No one knew this was going to be a smash hit. It’s why the opening episode starts the same way the comics do. There’s an introduction to the sheriff for a few pages. Sheriff gets shot. Sheriff wakes up from a coma months later to find that the world has gone to hell and there’s no one really left. Why would you care, though? This is just some dude who it looks like woke up in a horror movie halfway through the second act. The show tries, desperately, to make you feel for these people on a deep level but it’s nearly impossible to because there’s no room for solid foundation. In a show about the world in ruins and only a handful of survivors, people actually can make the criticism “Well, nothing happened in THAT episode.”

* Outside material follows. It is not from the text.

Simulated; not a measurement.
{"formula": "UBr2Cl", "space_group": "Cmcm", "property": "Bader charges", "method": {"name": "r²SCAN+rVV10, with Bader's analysis of the density", "program": "our DFT code", "known_error": "In our tests on over 100 crystals, our DFT code's and VASP's mean charges of an element differed by 0.01 e in the median, and by about 0.3 e at most, in perchlorates, where our DFT code's match a calculation with all the electrons."}, "notes": ["A Bader charge is not an oxidation state: in a salt it's usually smaller, and in an alloy it also counts how the atoms share the space.", "Our own script averages the atoms' charges, and gives any maximum of the density on a bond between two like atoms of a non-metal or metalloid to those atoms.", "The values leave out spin–orbit coupling.", "The remaining notes are on the crystal's structure and ground state.", "A partly filled 5f shell has several states in r²SCAN, and a calculation can end in one that is up to 0.1 eV per atom above the lowest, with another gap and another ranking of the magnetic orders.", "The ground state's moments on uranium are the spins alone, without the orbital moments that spin–orbit coupling brings. The real moments on uranium, and their order, may be quite different, or they may vanish.", "r²SCAN puts the filled 5f levels of uranium too high and the empty ones too low, so the real gap may be much wider than r²SCAN's, as it was by 1.5 to 2 eV in our tests of three dioxides.", "With spin–orbit coupling a gap in r²SCAN+rVV10 is usually too narrow, so it needn't be nearer the real one than the gap without.", "r²SCAN+rVV10 can choose the wrong magnetic order, or give one to a crystal that really has none."], "caution": "The crystal's structure or ground state is in some doubt; see the notes after the results.", "values": {"mean_charges_e": {"U": 2.03, "Br": -0.66, "Cl": -0.7}, "mean_basin_volumes_Å3": {"U": 21.3, "Br": 32.3, "Cl": 29.5}}, "structure": {"cell": {"a": 4.071, "b": 12.448, "c": 9.111}, "sites": [["U", "4c", 0, 0.24, 0.25], ["Br", "8f", 0, 0.14, 0.5634], ["Cl", "4c", 0, 0.5892, 0.25]], "relaxed_in": "r²SCAN+rVV10", "starting_structure": "a calculated one from the Open Quantum Materials Database"}, "ground_state": {"method": "r²SCAN+rVV10", "program": "our DFT code", "energy_above_hull_meV_per_atom": 10, "magnetic_order": "ferromagnetic", "kind_of_order_is_decided_in_this_method": false}, "notes_on_the_results": {"notes": ["The remaining notes are on the crystal's structure and ground state.", "The magnetic order is undecided, since the lowest states are too close to rank with confidence.", "The gap depends on the order: in r²SCAN+rVV10 and on the same k-points, another state, with opposed spins and no net moment, has a gap that is 0.16 eV wider."]}, "run_times": {"this_property": ["Our DFT code, r²SCAN+rVV10 single point with Bader charges (8 atoms, 160 k-points, spin-polarised): 2.4 min on 4 vCPUs (Intel Xeon)."]}}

I can only imagine how amazing this show could have built itself into if it had started with a slow burn. A first season of 12 episodes where we meet these characters, spread throughout Georgia, with occasional scenes of the world starting to go to shit. Give these characters something that’s worth caring about before pulling back the curtain to reveal the star of the show. Care about two characters’ marriage for a different reason than “Hey! They’re married! And marriage is supposed to be great, right?” Or, hell, care about a kid’s actions outside of other than “LOOK AT THE BOY ON THE SCREEN!”

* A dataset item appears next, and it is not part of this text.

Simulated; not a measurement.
{"formula": "Ag6Al5", "space_group": "P-1", "property": "Bader charges", "method": {"name": "r²SCAN, with Bader's analysis of the density", "program": "our DFT code", "known_error": "In our tests on over 100 crystals, our DFT code's and VASP's mean charges of an element differed by 0.01 e in the median, and by about 0.3 e at most, in perchlorates, where our DFT code's match a calculation with all the electrons."}, "notes": ["Sites are numbered by element in the order of the structure's list, and are given only where an element's atoms differ by 0.05 e or more.", "A Bader charge is not an oxidation state: in a salt it's usually smaller, and in an alloy it also counts how the atoms share the space.", "Our own script averages the atoms' charges, and gives any maximum of the density on a bond between two like atoms of a non-metal or metalloid to those atoms.", "Electrons between the atoms, as in an electride, count as an atom's unless the density has a maximum there."], "caution": "The crystal's structure or ground state is in some doubt; see the notes after the results.", "values": {"mean_charges_e": {"Ag": -0.69, "Al": 0.83}, "charges_of_unlike_sites_e": {"Ag1": -0.82, "Ag2": -0.66, "Ag3": -0.6, "Al1": 0.89, "Al2": 0.82, "Al3": 0.81}, "mean_basin_volumes_Å3": {"Ag": 19.7, "Al": 12.5}}, "structure": {"cell": {"a": 4.926, "b": 5.055, "c": 7.415, "alpha": 93.08, "beta": 96.33, "gamma": 99.33}, "sites": [["Ag", "2i", 0.103, 0.188, 0.3736], ["Ag", "2i", 0.2695, 0.5448, 0.0954], ["Ag", "2i", 0.443, 0.9134, 0.8118], ["Al", "1a", 0, 0, 0], ["Al", "2i", 0.1861, 0.3627, 0.7338], ["Al", "2i", 0.3587, 0.7238, 0.456]], "relaxed_in": "r²SCAN", "starting_structure": "a calculated one from the Alexandria database"}, "ground_state": {"method": "r²SCAN", "program": "our DFT code", "energy_above_hull_meV_per_atom": 45, "magnetic_order": "none"}, "notes_on_the_results": {"notes": ["The remaining notes are on the crystal's structure and ground state.", "Another structure of this formula, one from Alexandria in space group Cm, lies 8 meV per atom below the crystal."]}, "run_times": {"this_property": ["Our DFT code, r²SCAN single point with Bader charges (11 atoms, 528 k-points): 30 s on 16 vCPUs (Intel Xeon)."]}}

It’s harsh criticism, but it’s true. The show’s writers do their best with the materials they have. Occasionally, there are times when you do care about the people on screen. But it’s not often enough to really drive the show anywhere. And, to be fair, most of the people who are watching this show aren’t asking for much more. They want to see a screwdriver to a zombie’s head and call it a day. They can get by with a character nicknaming a newborn “Lil’ Asskicker” because that isn’t important to them. And, maybe, a show like this doesn’t need to have compelling character arcs. But if you try to shoehorn them into the REAL reason everyone is watching, you’re just going come across as hacky. You’re working from a disadvantage, but at least acknowledge this and try to tell a fun story.

I’m fine, The Walking Dead, with you occasionally taking a breather from incessant mayhem to give characters room to grow. But you are a show about gross-out scares and the end of the world. It’s OK to not be better than that.